Today I made black eyed pea soup in the instant pot.  I started with the linked recipe, but was out of  green peppers so doubled up on the celery. I also added in a 32oz can of crushed tomatoes and used the full 16oz bag of dried peas. My pot was full to the MAX line, and the soup was delicious. Peas were cooked perfectly, the jalapeno was just the right amount of heat, and I got to use fresh thyme from the back yard!

Yesterday in the instant pot I braised (?) a pork shoulder and then roasted tons of veggies in the oven, so my food is prepped, weighed and measured for days to come. I think it will be the last roast I cook, I was pretty disgusted when it was all done; a sure sign I am heading back to a plant based menu. I'm enjoying my oatmeal with banana most mornings, adding in a blend of flax, chia, and hemp seed hearts, along with pecans and peanut butter. How decadent and nutritious is that?!?

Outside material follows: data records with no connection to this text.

DFT results

With DFT (PBEsol), we obtain for MgDy in Pm-3m, no. 221 a cell volume per atom of 26.8 Å³ per atom. Experiment gives it a volume of 27.13 Å³/atom (diffraction).

Calculations on SrCu2O2 in I4_1/amd, no. 141 (+1% biaxial strain in the (110) plane) with PET-OMat-S (machine-learned potential) yield an elastic strain energy of 1.194 meV atom⁻¹ and a direction-averaged in-plane stress σ_ip (positive for tension) of 1.255 GPa.

Calculations on BiLaO3 in Pmm2, no. 25 with PBE+D3(BJ) yield a cell volume per atom of 18.2 Å³ per atom.

With GLLB-SC, we obtain for CdS in P63mc (on the lattice of CdSe) a calculated minimum vertical band gap of 2.010 eV. When unstrained CdS (greenockite, P63mc) is measured, the band gap is 2.4 eV.

With DFT (PBE), we obtain for Li2Pt7Pd7 in Cm, no. 8 (+1.6% biaxial strain in the (010) plane, other dimensions held) an average nearest-neighbour interatomic distance of 2.758 Å, a distance from lithium to the closest atom in its first coordination shell of 2.761 Å and a d_max from Li to its first coordination shell of 2.855 Å.

Calculations on wurtzite beryllium telluride (-0.75% biaxial strain in the (0001) plane) with DFT (PBEsol) yield a static dielectric constant κ of 8.4.

Calculations on an isolated sheet of YI3 (yttrium(III) iodide) (on the lattice of SbI3) with PET-MAD-S 1.6 (machine-learned potential) yield a frequency of the lowest Γ-point optical mode (negative values denote imaginary frequencies) of 32.27 cm⁻¹.

Calculations on TiCo in P4/mmm, no. 123 (at 9 GPa) with DFT (PBEsol) yield a cell volume per atom of 12.1 Å³ per atom.

With DFT (PBEsol), we obtain for Sn3C2Ge in I-4m2, no. 119 a formation enthalpy of 0.75 eV per atom.

With SevenNet-0+D3(BJ) (machine-learned potential), we obtain for SrAl2TiO6 in R32, no. 155 (at 7.5 GPa) a cell volume per atom of 9.7 Å³ per atom.

With PET-OMAD-S (machine-learned potential), we obtain for Mg2GeSiN4 in P2_1, no. 4 (+0.5% biaxial strain in the (010) plane) a cell volume per atom of 11.3 Å³ per atom.

Calculations on WCo3 in Pm-3m with DFT (PBEsol) (remark: without LO-TO splitting) yield a top zone-centre optical mode of 266 cm⁻¹.

With DFT (PBE), we obtain for KYZr2O6 in P4/mmm, no. 123 a reciprocal of the direction-averaged inverse hole effective mass of 1.637 m0.

With DFT (PBE), we obtain for Ti2Mo2CN in I-4m2, no. 119 (+2.4% biaxial strain in the (100) plane) a cell volume per atom of 13.2 Å³ per atom.

With DFT (PBEsol), we obtain for CoNiCuAl in P4mm, no. 99 (on the lattice of IrNiCuAl) a magnetic moment of 0.44 Bohr magnetons per atom.

With DFT (r2SCAN), we obtain for CaMgGe in F-43m, no. 216 an electron effective mass of 0.35 m0.

With PET-OMAD-S (machine-learned potential), we obtain for InGa3Al2N6 in Cm, no. 8 (+1% biaxial strain in the (001) plane) an elastic strain energy of 2.689 meV atom⁻¹ and a direction-averaged in-plane stress σ_ip (positive for tension) of 3.655 GPa.

Calculations on Sr2ZrTiO6 in Fm-3m, no. 225 (-1% biaxial strain in the (111) plane) with DFT (r2SCAN) yield a cell volume per atom of 12.9 Å³ per atom.

Calculations on Pb6SSe2Te3 in C2, no. 5 (+1.6% biaxial strain in the (100) plane) with DFT (PBE) yield a d_max from Pb to its first coordination shell of 3.505 Å and a perpendicular strain ε_⊥ along the (100) normal of -1.297 %.

With hybrid DFT (HSE06), we obtain for an isolated sheet of WTe2 (tungsten telluride) a calculated minimum vertical band gap of 1.495 eV.

With DFT (r2SCAN), we obtain for CuAl2 in I4/mmm a calculated band-gap energy of 0.00 eV. As measured, CuAl2 (CuAl2 type, I4/mcm) has a band gap of 0 eV (a metal, no gap).

With DFT (LDA), we obtain for trigonal tellurium (-1.5% biaxial strain in the (0001) plane) a calculated band-gap energy of 0.00 eV. Experiment gives unstrained Te (P3121) a band gap of 0.33 eV (298 K).

With DFT (PBE), we obtain for GeAl2 in P-3m1 a frequency of the lowest Γ-point optical mode (negative values denote imaginary frequencies) of 65.99 cm⁻¹.

Calculations on PbSi3C4 in P3m1, no. 156 with DFT (PBE) (remark: without LO-TO splitting) yield a top zone-centre optical mode of 886 cm⁻¹.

So grateful tonight for the calm thoughts and positive energy. Even if it was a rough day in other aspects, I know that I handled it much better for having the food under control again. So so grateful. So glad to be on this journey that is turning out to be more than just losing weight. Who knew that was just going to be a side effect? Knowing that eventually I can get back to being my own true self, whoever that is, is such an exciting thought and fills me with a happiness I didn't really think I could ever find.

More about that later, I am tired and off to bed.